Cinedance, Dance in Cinema, and Dancing Cinema

4.1 Video Dance

The term video dance first appeared in the mid-1970s in association with Merce Cunningham’s video work.[16] The genre of video dance then began to gain currency in the 1980s and 1990s at festivals such as the Grand Prix Vidéo Danse and Dance Screen.[17] Video dance is broadly defined not only in technical terms — most festivals accept entries in both video and film format — but also in terms of the concept of the dance created with or for the motion picture. However, in most cases video dance is closely associated with the activity of dance and the human body.

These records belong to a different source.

Relaxed point defects in CdInPS (R3m)

Each is one defect in a periodic cell, named by the atoms that it adds and removes. Nearby atoms may have rearranged, and its site needn't be the most stable one. Unless it was free, the lattice is the bulk crystal's, which may come from another functional.

One S vacancy (Cd12In12P12S11, charge +2), relaxed in r2SCAN:
47
Lattice="-8.3271 2.4038 -6.8214 -2.0818 -8.4134 -6.8214 -10.4089 1.2019 6.8214" pbc="T T T"
P -10.403 -6.008 -11.058
In -10.444 -3.587 -10.339
S -4.182 -7.189 -7.791
S -14.567 -3.573 -7.829
S -10.392 -3.618 -7.805
S -6.219 -3.589 -7.816
S -8.317 -0.024 -7.791
Cd -12.484 -4.78 -6.891
Cd -8.285 -4.782 -6.894
Cd -10.435 -1.24 -6.871
Cd -4.181 -4.792 -6.827
Cd -6.241 -1.221 -6.827
Cd -16.214 -5.054 -6.67
Cd -8.783 2.143 -6.648
P -16.658 -4.805 -4.251
P -12.535 -4.785 -4.321
P -8.304 -4.796 -4.33
P -4.181 -4.802 -4.307
P -18.737 -1.207 -4.252
P -14.559 -1.196 -4.319
P -10.405 -1.174 -4.331
P -6.246 -1.221 -4.307
P -12.462 2.393 -4.328
In -10.417 -6.02 -3.992
In -6.241 -6.041 -3.551
In -8.352 -2.385 -3.554
In -14.573 -6.048 -3.489
In -16.619 -2.382 -3.521
In -12.462 -2.372 -3.547
In -4.174 -2.412 -3.503
In -14.528 1.207 -3.547
In -6.243 1.16 -3.517
In -10.411 1.198 -3.445
S -12.512 -2.415 -1.008
S -8.299 -2.418 -1.011
S -4.154 -2.398 -0.98
S -14.593 1.192 -1.008
S -6.247 1.223 -0.983
S -10.423 1.194 -0.925
Cd -8.301 -0.009 -0.075
Cd -6.22 -3.589 -0.02
Cd -12.525 -0.018 -0.043
Cd -4.211 -0.004 -0.046
Cd -10.405 -3.107 0.147
P -8.328 -0.056 2.496
P -12.509 -0.009 2.499
In -10.444 -1.184 3.332

One S vacancy (Cd12In12P12S11, charge -2), loosely relaxed in r2SCAN:
47
Lattice="-8.3271 2.4038 -6.8214 -2.0818 -8.4134 -6.8214 -10.4089 1.2019 6.8214" pbc="T T T"
P -10.407 -5.978 -11.185
In -10.37 -3.603 -10.291
S -4.292 -7.152 -7.868
S -6.334 -3.599 -7.837
S -14.441 -3.674 -7.747
S -10.385 -3.522 -7.746
S -8.295 0.304 -7.747
Cd -16.881 -4.696 -7.29
Cd -10.327 -1.057 -6.856
Cd -8.376 -4.861 -6.797
Cd -12.362 -4.84 -6.652
P -16.67 -4.786 -4.578
P -4.129 -4.807 -4.332
P -14.55 -1.278 -4.346
P -18.754 -1.155 -4.33
P -10.399 -1.209 -4.306
P -6.266 -1.21 -4.322
P -12.492 2.395 -4.301
P -8.325 -4.861 -4.249
P -12.245 -4.977 -4.088
In -14.56 -5.935 -3.603
In -16.695 -2.428 -3.592
In -6.222 1.233 -3.594
In -6.194 -5.999 -3.48
In -12.469 -2.503 -3.522
In -8.329 -2.451 -3.471
In -4.154 -2.39 -3.544
In -14.585 1.128 -3.54
In -10.381 1.207 -3.532
In -10.056 -6.251 -2.814
S -4.188 -2.406 -0.987
S -12.552 -2.338 -0.991
S -14.581 1.134 -0.998
S -10.384 1.232 -0.973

In addition to the cinedance approach as understood by Maya Deren, dance productions for television, such as Hans van Manen’s Kaïn en Abel (NED 1961), represent another historical thread leading to video dance. Many video-dance productions are adapted stage productions, such as Merce Cunningham’s Beach Birds for Camera (USA 1992) and Anna Teresa De Keersmaeker’s Rosas danst Rosas (BEL 1997). Cunningham sees the camera as a moving element of the dance itself,[18] and thus identifies the essential element (in addition to the spatial separation from the stage setting) that video dance has in common with Deren’s cinedance approach.[19]

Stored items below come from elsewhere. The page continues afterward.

Relaxed structures: R-3m Sr2NBr(10-14) on Pm-3m BaSnO3(110)

3 cells of Sr2NBr(10-14) on 4 of BaSnO3(110), with [20-2-1] along [001]; the film is strained by −0.9% and −3.9% in the plane and +1.3% along its normal. The learned potential PET-MAD placed the film on the substrate, for up to three pairs of terminations. DFT then relaxed up to 6 Å on each side of the interface, with the rest of the substrate held and the rest of the film rigid, and the same atoms of each slab alone.

The interface (28 Ba, 21 Br, 21 N, 84 O, 28 Sn and 42 Sr atoms), relaxed in r2SCAN+rVV10:
224
Lattice="8.2465 0 0 0 11.6624 0 0 0 53.76" pbc="T T F"
O 2.063 4.471 6.779
O 6.186 4.471 6.779
O 2.063 10.302 6.779
O 6.186 10.302 6.779
Ba 0.001 5.684 7.788
Ba 4.124 5.684 7.788
Ba 0.001 11.515 7.788
Ba 4.124 11.515 7.788
O 0.001 2.621 7.931
O 4.124 2.621 7.931
O 0.001 8.452 7.931
O 4.124 8.452 7.931
Sn 2.063 2.974 8.028
Sn 6.186 2.974 8.028
Sn 2.063 8.805 8.028
Sn 6.186 8.805 8.028
O 2.062 1.304 9.227
O 6.185 1.304 9.227
O 2.062 7.136 9.227
O 6.185 7.136 9.227
O 2.058 4.23 9.599
O 6.181 4.23 9.599
O 2.058 10.061 9.599
O 6.181 10.061 9.599
O -0.001 0.017 10.858
O 4.123 0.017 10.858
Ba 4.121 2.889 10.909
Ba 8.244 2.889 10.909
O -0.001 5.848 10.858
Sn 2.061 5.826 10.863
O 4.123 5.848 10.858
Sn 6.184 5.826 10.863
Ba 4.121 8.72 10.909
Ba 8.244 8.72 10.909
Sn 2.061 11.657 10.863
Sn 6.184 11.657 10.863
O 2.062 1.458 12.331
O 6.185 1.458 12.331
O 2.062 4.373 12.331
O 6.185 4.373 12.331
O 2.062 7.289 12.331
O 6.185 7.289 12.331
O 2.062 10.205 12.331
O 6.185 10.205 12.331
Ba 0 0 13.789
Ba 4.123 0 13.789
O 0 2.916 13.789
Sn 2.062 2.916 13.789
O 4.123 2.916 13.789
Sn 6.185 2.916 13.789
Ba 0 5.831 13.789
Ba 4.123 5.831 13.789
O 0 8.747 13.789
Sn 2.062 8.747 13.789
O 4.123 8.747 13.789
Sn 6.185 8.747 13.789
O 2.062 1.458 15.247
O 6.185 1.458 15.247
O 2.062 4.373 15.247
O 6.185 4.373 15.247
O 2.062 7.289 15.247
O 6.185 7.289 15.247
O 2.062 10.205 15.247
O 6.185 10.205 15.247
O 0 0 16.705
Sn 2.062 0 16.705
O 4.123 0 16.705
Sn 6.185 0 16.705
Ba 0 2.916 16.705
Ba 4.123 2.916 16.705
O 0 5.831 16.705
Sn 2.062 5.831 16.705
O 4.123 5.831 16.705
Sn 6.185 5.831 16.705
Ba 0 8.747 16.705
Ba 4.123 8.747 16.705
O 2.062 1.458 18.163
O 6.185 1.458 18.163
O 2.062 4.373 18.163
O 6.185 4.373 18.163
O 2.062 7.289 18.163
O 6.185 7.289 18.163
O 2.062 10.205 18.163
O 6.185 10.205 18.163
Ba 0 0 19.62
Ba 4.123 0 19.62
O 0 2.916 19.62
Sn 2.062 2.916 19.62
O 4.123 2.916 19.62
Sn 6.185 2.916 19.62
Ba 0 5.831 19.62
Ba 4.123 5.831 19.62
O 0 8.747 19.62
Sn 2.062 8.747 19.62
O 4.123 8.747 19.62
Sn 6.185 8.747 19.62
O 2.062 1.458 21.078
O 6.185 1.458 21.078
O 2.062 4.373 21.078
O 6.185 4.373 21.078
O 2.062 7.289 21.078
O 6.185 7.289 21.078
O 2.062 10.205 21.078
O 6.185 10.205 21.078
Sn 2.058 0.011 22.545
Sn 6.186 0.009 22.541
Sn 2.058 5.81 22.532
Sn 6.188 5.805 22.535
Ba 0.001 8.73 22.486
Ba 4.122 8.737 22.48
O 0.002 0.001 22.552
Ba 0.001 2.872 22.567
Ba 4.124 2.869 22.554
O 0 5.818 22.559
O 4.123 5.84 22.553
O 4.12 11.658 22.559
O 2.082 4.283 23.907
O 6.17 4.264 23.909
O 2.046 10.133 23.892
O 6.2 10.116 23.858
O 2.054 1.361 24.132
O 6.192 1.35 24.119
O 2.045 7.183 24.103
O 6.197 7.173 24.101
Sn 6.186 8.793 25.341
Ba 4.116 5.797 25.429
O 4.125 8.541 25.371
O 8.239 8.534 25.416
Sn 2.056 8.785 25.363
Sn 2.072 3.04 25.527
Sn 6.18 3.009 25.53
Ba 8.244 5.764 25.52
Ba 0.003 11.574 25.532
Ba 4.096 11.557 25.516
O 4.107 2.646 25.645
O 0.022 2.716 25.601
O 2.095 4.673 26.72
O 6.143 4.675 26.698
O 6.15 10.215 26.704
O 2.082 10.154 26.762
Br 8.212 7.308 28.933
Sr 5.707 9.365 28.891
Sr 5.641 1.554 29.013
Sr 5.743 5.29 28.974
Sr 2.412 9.369 29.046
Sr 2.413 5.262 29.081
N 4.083 7.298 29.218
Br 8.172 11.308 29.218
Br 8.181 3.389 29.304
N 4.103 11.304 29.441
Sr 2.382 1.521 29.557
N 4.114 3.4 29.575
Sr 3.897 7.323 31.724
Sr 3.961 11.172 31.902
Sr 3.958 3.474 31.973
Br 6.399 9.231 32.1
N 2.249 1.481 32.184
Br 6.39 1.482 32.186
N 2.249 5.392 32.23
Br 6.395 5.419 32.158
N 2.258 9.26 32.207
Sr 0.612 7.321 32.312
Sr 0.586 3.449 32.382
Sr 0.594 11.191 32.37
Sr 2.231 1.494 34.781
Sr 2.231 5.381 34.781
Sr 2.231 9.268 34.781
N 0.551 3.428 35.06
Br 4.67 3.43 35.057
N 0.551 7.316 35.06
Br 4.67 7.317 35.057
N 0.551 11.203 35.06
Br 4.67 11.205 35.057
Sr 7.115 1.473 35.327
Sr 7.115 5.361 35.327
Sr 7.115 9.248 35.327
Sr 0.505 3.437 37.704
Sr 0.505 7.325 37.704
Sr 0.505 11.212 37.704
Br 2.944 1.486 37.98
N 7.073 1.484 37.983
Br 2.944 5.374 37.98
N 7.073 5.372 37.983
Br 2.944 9.261 37.98
N 7.073 9.259 37.983
Sr 5.389 3.417 38.25
Sr 5.389 7.304 38.25
Sr 5.389 11.192 38.25
Sr 7.027 1.494 40.627
Sr 7.027 5.381 40.627
Sr 7.027 9.268 40.627
Br 1.219 3.43 40.903
N 5.347 3.428 40.906
Br 1.219 7.317 40.903
N 5.347 7.316 40.906
Br 1.219 11.205 40.903
N 5.347 11.203 40.906
Sr 3.664 1.473 41.173
Sr 3.664 5.361 41.173
Sr 3.664 9.248 41.173
Sr 5.288 3.423 43.571
Sr 5.288 7.311 43.571
Sr 5.288 11.198 43.571
N 3.626 1.48 43.804
Br 7.704 1.48 43.83
N 3.626 5.367 43.804
Br 7.704 5.367 43.83
N 3.626 9.255 43.804
Br 7.704 9.255 43.83
Sr 1.913 3.423 44.017
Sr 1.913 7.311 44.017
Sr 1.913 11.198 44.017
Sr 3.497 1.481 46.438
Sr 3.497 5.368 46.438
Sr 3.497 9.256 46.438
N 1.76 3.422 46.497
N 1.76 7.31 46.497
N 1.76 11.197 46.497
Sr 0.25 1.482 46.945
Sr 0.25 5.37 46.945
Sr 0.25 9.257 46.945
Br 5.941 3.425 46.983
Br 5.941 7.312 46.983
Br 5.941 11.2 46.983

The strained slab of R-3m Sr2NBr(10-14) alone (21 Br, 21 N and 42 Sr atoms), relaxed in r2SCAN+rVV10:
84
Lattice="8.2465 0 0 0 11.6624 0 0 0 32" pbc="T T F"
Br 8.162 3.404 6.96
Br 8.162 7.291 6.96
Br 8.162 11.179 6.96
Sr 5.623 1.461 7.051
Sr 5.623 5.348 7.051
Sr 5.623 9.236 7.051
N 4.098 3.404 7.502
N 4.098 7.292 7.502
N 4.098 11.179 7.502
Sr 2.364 1.46 7.55
Sr 2.364 5.348 7.55
Sr 2.364 9.235 7.55
Sr 3.958 3.405 9.967
Sr 3.958 7.292 9.967
Sr 3.958 11.18 9.967
Br 6.412 1.461 10.124
Br 6.412 5.348 10.124
Br 6.412 9.236 10.124
N 2.234 1.461 10.168
N 2.234 5.349 10.168
N 2.234 9.236 10.168
Sr 0.578 3.405 10.416
Sr 0.578 7.292 10.416
Sr 0.578 11.179 10.416
Sr 2.211 1.466 12.804
Sr 2.211 5.354 12.804
Sr 2.211 9.241 12.804
N 0.532 3.401 13.082
Br 4.65 3.403 13.079
N 0.532 7.288 13.082
Br 4.65 7.29 13.079
N 0.532 11.176 13.082
Br 4.65 11.178 13.079
Sr 7.095 1.446 13.35
Sr 7.095 5.333 13.35
Sr 7.095 9.221 13.35
Sr 0.486 3.41 15.727
Sr 0.486 7.297 15.727
Sr 0.486 11.185 15.727
Br 2.925 1.459 16.002
N 7.053 1.457 16.005
Br 2.925 5.346 16.002
N 7.053 5.345 16.005
Br 2.925 9.234 16.002
N 7.053 9.232 16.005
Sr 5.37 3.39 16.273
Sr 5.37 7.277 16.273
Sr 5.37 11.165 16.273
Sr 7.007 1.466 18.649
Sr 7.007 5.354 18.649
Sr 7.007 9.241 18.649
Br 1.2 3.403 18.925
N 5.328 3.401 18.928
Br 1.2 7.29 18.925
N 5.328 7.288 18.928
Br 1.2 11.178 18.925
N 5.328 11.176 18.928
Sr 3.644 1.446 19.195
Sr 3.644 5.333 19.195
Sr 3.644 9.221 19.195
Sr 5.268 3.396 21.593
Sr 5.268 7.284 21.593
Sr 5.268 11.171 21.593
N 3.607 1.453 21.826
N 3.607 5.34 21.826
N 3.607 9.228 21.826
Br 7.685 1.453 21.852
Br 7.685 5.34 21.852
Br 7.685 9.228 21.852
Sr 1.894 3.396 22.04
Sr 1.894 7.283 22.04
Sr 1.894 11.171 22.04
Sr 3.478 1.454 24.46
N 1.74 3.395 24.52
Sr 3.478 5.341 24.46
N 1.74 7.283 24.52
Sr 3.478 9.229 24.46
N 1.74 11.17 24.52
Sr 0.23 1.455 24.967
Br 5.922 3.398 25.005
Sr 0.23 5.342 24.967
Br 5.922 7.285 25.005
Sr 0.23 9.23 24.967
Br 5.922 11.172 25.005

The aspect of sound does not play a significant role in most of the productions. As Claudia Rosiny points out in her study on video dance, its task is mainly, as in feature films, to provide background music.[20]

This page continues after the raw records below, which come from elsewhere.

Relaxed surfaces of Sc11B20Hg4 (P-6m2)

Miller indices refer to the conventional cell with roughly a = 3.2 Å, c = 48.6 Å. A slab's termination, or an adsorbate's site, needn't be the most stable one. Unless it was free, the lattice is the bulk crystal's, which may come from another functional.

A (0001) slab (20 B, 4 Hg and 11 Sc atoms), relaxed in r2SCAN:
35
Lattice="3.1557 0 0 -1.5779 2.7329 0 0 0 60.5645" pbc="T T F"
Hg 0 1.822 7.337
Hg 0 1.822 10.279
Sc 0 0 12.743
B 1.578 0.911 14.417
B 0 1.822 14.419
Sc 0 0 16.203
B 1.578 0.911 17.959
B 0 1.822 17.959
Sc 0 0 19.717
B 1.578 0.911 21.482
B 0 1.822 21.482
Sc 0 0 23.24
B 1.578 0.911 25.002
B 0 1.822 25.002
Sc 0 0 26.762
B 1.578 0.911 28.523
B 0 1.822 28.523
Sc 0 0 30.282
B 1.578 0.911 32.042
B 0 1.822 32.042
Sc 0 0 33.803
B 1.578 0.911 35.562
B 0 1.822 35.562
Sc 0 0 37.325
B 1.578 0.911 39.082
B 0 1.822 39.082
Sc 0 0 40.847
B 1.578 0.911 42.605
B 0 1.822 42.605
Sc 0 0 44.361
B 1.578 0.911 46.147
B 0 1.822 46.145
Sc 0 0 47.822
Hg 0 1.822 50.286
Hg 0 1.822 53.228

A (10-17) slab (100 B, 20 Hg and 55 Sc atoms), relaxed in r2SCAN with the first 57 atoms held:
175
Lattice="3.1557 0 0 1.5779 52.2152 0 0 0 27.6053" pbc="T T F"
B 1.578 43.235 11.525
B 3.156 6.128 11.6
B 3.156 50.786 11.561
Hg 1.578 14.248 11.86
B 3.156 27.768 12.288
B 1.578 35.349 12.336
B 1.578 5.793 12.447
B 3.156 42.901 12.373
B 1.578 50.453 12.409
Hg 3.156 23.282 12.48
Sc 1.578 25.887 12.527
Sc 3.156 33.37 12.536
Sc 1.578 40.929 12.575
Sc 3.156 48.482 12.612
Sc 3.156 3.826 12.651
Sc 1.578 11.309 12.66
B 1.578 31.402 12.74
B 3.156 38.958 12.778
B 1.578 46.51 12.814
B 1.578 1.847 12.851
B 3.156 9.421 12.896
Hg 1.578 16.906 12.906
B 3.156 31.069 13.588
B 1.578 38.625 13.626
B 3.156 1.513 13.699
B 1.578 9.094 13.747
B 3.156 46.176 13.662
Sc 1.578 29.101 13.792
Sc 3.156 36.649 13.827
Sc 3.156 7.093 13.938
Sc 1.578 44.205 13.865
Sc 3.156 51.761 13.903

In purely definitional terms, there is probably no difference between Deren’s cinedance approach and video dance. However, the actual practice of (analog) video dance shows that the specific methods used to work with motion picture are rarely exploited to their full potential, often in favor of the unity of body and space. Moreover, many video-dance works are adapted stage choreographies that were not originally conceived as dance for motion picture.